→ **WORK TASK**
According to the passage on self-knowledge, what did God order the children of Israel to put on in place of their festive ornaments?

→ **EXTRACT**
Content starts

There is a good figure of this in Exodus where God, desiring to humble the children of Israel and make them know themselves, ordered them to remove their festive garments and the adornments they had been wearing in the desert: From now on leave aside your festive ornaments and put on common working garments that you may be aware of the treatment you deserve [Ex. 33:5]. This was like saying: Since the clothing you wear, being of festivity and mirth, is an occasion for your not feeling as lowly as you in fact are, put it aside, so that seeing the vileness of your dress you may know yourself and your just deserts.

As a result the soul recognizes the truth about its misery, of which it was formerly ignorant. When it was walking in festivity, gratification, consolation, and support in God, it was more content, believing that it was serving God in some way. Though this idea of serving God may not be explicitly formed in a person's mind, at least some notion of it is deeply embedded within, owing to the satisfaction derived from one's spiritual exercises. Now that the soul is clothed in these other garments of labor, dryness, and desolation, and its former lights have been darkened, it possesses more authentic lights in this most excellent and necessary virtue of self-knowledge. It considers itself to be nothing and finds no satisfaction in self because it is aware that of itself it neither does nor can do anything.

God esteems this lack of self-satisfaction and the dejection persons have about not serving him more than all their former deeds and gratifications, however notable they may have been, since they were the occasion of many imperfections and a great deal of ignorance. Not only the benefits we mentioned result from this garment of dryness but also those of which we will now speak, and many more, for they flow from self-knowledge as from their fount.

Content ends

→ **DATA UNDER STUDY**
Content starts

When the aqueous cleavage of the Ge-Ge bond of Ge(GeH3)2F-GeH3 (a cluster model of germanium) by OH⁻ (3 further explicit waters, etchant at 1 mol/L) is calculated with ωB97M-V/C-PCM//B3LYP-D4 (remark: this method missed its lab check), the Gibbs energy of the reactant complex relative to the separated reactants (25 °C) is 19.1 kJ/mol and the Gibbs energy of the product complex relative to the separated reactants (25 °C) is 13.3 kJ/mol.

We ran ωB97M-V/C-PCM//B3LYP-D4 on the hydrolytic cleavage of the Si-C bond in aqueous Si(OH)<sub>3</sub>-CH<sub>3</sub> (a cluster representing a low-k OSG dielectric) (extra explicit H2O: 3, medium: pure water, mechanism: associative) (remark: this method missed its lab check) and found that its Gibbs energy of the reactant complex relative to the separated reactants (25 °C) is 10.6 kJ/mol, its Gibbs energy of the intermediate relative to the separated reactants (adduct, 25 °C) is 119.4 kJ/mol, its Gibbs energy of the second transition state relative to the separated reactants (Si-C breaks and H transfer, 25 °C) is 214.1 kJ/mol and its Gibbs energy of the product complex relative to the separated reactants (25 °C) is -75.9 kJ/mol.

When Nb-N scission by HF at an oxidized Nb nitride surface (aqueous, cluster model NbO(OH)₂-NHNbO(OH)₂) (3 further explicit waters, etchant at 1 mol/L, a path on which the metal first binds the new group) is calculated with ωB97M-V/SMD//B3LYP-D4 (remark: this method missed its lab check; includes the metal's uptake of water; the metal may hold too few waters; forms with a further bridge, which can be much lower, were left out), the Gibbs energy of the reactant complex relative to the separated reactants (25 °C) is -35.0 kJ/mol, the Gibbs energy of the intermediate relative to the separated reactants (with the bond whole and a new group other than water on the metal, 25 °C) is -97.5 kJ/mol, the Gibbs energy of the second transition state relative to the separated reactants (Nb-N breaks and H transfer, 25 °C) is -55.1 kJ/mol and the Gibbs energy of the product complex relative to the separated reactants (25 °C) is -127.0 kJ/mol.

Content ends
Content starts

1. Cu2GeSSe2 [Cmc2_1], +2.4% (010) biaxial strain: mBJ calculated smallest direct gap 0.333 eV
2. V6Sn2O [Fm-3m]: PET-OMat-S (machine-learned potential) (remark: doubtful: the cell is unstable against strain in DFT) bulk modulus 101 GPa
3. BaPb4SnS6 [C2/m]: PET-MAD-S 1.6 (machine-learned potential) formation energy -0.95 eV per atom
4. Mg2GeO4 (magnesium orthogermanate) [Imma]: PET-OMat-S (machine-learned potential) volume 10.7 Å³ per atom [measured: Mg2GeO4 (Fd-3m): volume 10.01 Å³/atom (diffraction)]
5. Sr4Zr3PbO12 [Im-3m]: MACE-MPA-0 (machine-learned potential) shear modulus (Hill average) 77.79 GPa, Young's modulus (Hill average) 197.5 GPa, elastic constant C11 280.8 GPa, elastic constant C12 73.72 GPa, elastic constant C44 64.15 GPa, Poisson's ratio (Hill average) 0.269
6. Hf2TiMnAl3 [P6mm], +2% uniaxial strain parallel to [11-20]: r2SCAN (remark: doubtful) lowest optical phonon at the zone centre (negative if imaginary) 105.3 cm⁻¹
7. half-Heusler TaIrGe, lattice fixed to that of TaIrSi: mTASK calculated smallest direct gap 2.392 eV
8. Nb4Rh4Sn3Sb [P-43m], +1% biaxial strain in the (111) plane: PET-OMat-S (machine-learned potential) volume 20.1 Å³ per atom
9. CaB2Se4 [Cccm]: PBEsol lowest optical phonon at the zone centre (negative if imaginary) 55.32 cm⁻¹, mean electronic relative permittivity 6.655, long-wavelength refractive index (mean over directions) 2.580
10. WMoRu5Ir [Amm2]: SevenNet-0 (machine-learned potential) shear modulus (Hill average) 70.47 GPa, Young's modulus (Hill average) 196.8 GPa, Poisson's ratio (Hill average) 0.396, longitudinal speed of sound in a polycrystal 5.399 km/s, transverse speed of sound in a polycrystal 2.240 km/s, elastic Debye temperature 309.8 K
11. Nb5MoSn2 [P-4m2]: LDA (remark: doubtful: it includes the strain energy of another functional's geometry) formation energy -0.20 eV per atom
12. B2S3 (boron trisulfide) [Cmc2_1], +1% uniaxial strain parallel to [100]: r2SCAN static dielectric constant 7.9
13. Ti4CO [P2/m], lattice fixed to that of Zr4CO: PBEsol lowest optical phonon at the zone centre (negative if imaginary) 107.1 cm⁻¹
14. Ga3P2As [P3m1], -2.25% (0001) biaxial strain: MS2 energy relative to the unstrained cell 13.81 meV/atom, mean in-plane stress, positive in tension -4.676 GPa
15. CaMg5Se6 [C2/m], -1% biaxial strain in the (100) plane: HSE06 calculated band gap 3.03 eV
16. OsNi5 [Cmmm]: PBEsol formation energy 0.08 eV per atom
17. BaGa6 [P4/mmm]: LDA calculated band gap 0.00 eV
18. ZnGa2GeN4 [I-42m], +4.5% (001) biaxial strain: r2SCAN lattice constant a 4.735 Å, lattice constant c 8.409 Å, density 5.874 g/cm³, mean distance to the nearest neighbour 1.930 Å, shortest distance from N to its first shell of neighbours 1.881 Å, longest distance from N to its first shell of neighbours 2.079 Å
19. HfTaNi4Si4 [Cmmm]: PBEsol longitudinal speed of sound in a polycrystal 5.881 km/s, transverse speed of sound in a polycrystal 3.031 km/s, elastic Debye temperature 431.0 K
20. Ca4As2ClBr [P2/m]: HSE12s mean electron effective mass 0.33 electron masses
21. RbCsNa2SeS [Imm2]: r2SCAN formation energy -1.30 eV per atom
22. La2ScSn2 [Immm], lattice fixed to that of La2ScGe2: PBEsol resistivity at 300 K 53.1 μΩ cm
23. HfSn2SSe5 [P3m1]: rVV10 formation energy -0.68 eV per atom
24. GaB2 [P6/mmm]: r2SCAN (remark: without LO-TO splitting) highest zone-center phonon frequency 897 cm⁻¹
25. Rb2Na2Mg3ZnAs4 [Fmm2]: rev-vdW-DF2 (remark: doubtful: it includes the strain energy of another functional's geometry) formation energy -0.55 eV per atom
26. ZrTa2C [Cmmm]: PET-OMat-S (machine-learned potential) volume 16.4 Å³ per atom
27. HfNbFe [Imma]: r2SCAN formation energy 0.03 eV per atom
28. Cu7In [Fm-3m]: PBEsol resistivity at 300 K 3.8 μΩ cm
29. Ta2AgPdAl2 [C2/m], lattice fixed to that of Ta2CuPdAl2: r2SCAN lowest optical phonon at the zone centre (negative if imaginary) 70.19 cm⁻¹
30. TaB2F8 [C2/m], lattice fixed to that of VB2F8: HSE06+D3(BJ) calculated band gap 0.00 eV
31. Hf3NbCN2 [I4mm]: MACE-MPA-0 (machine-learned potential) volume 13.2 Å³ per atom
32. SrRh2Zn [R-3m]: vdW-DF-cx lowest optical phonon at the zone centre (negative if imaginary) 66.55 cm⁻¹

Content ends
Content starts

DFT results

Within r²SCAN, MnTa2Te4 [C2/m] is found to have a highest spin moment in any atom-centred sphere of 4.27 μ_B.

Content ends

→ **EXERCISE RESPONSE**
Common working garments.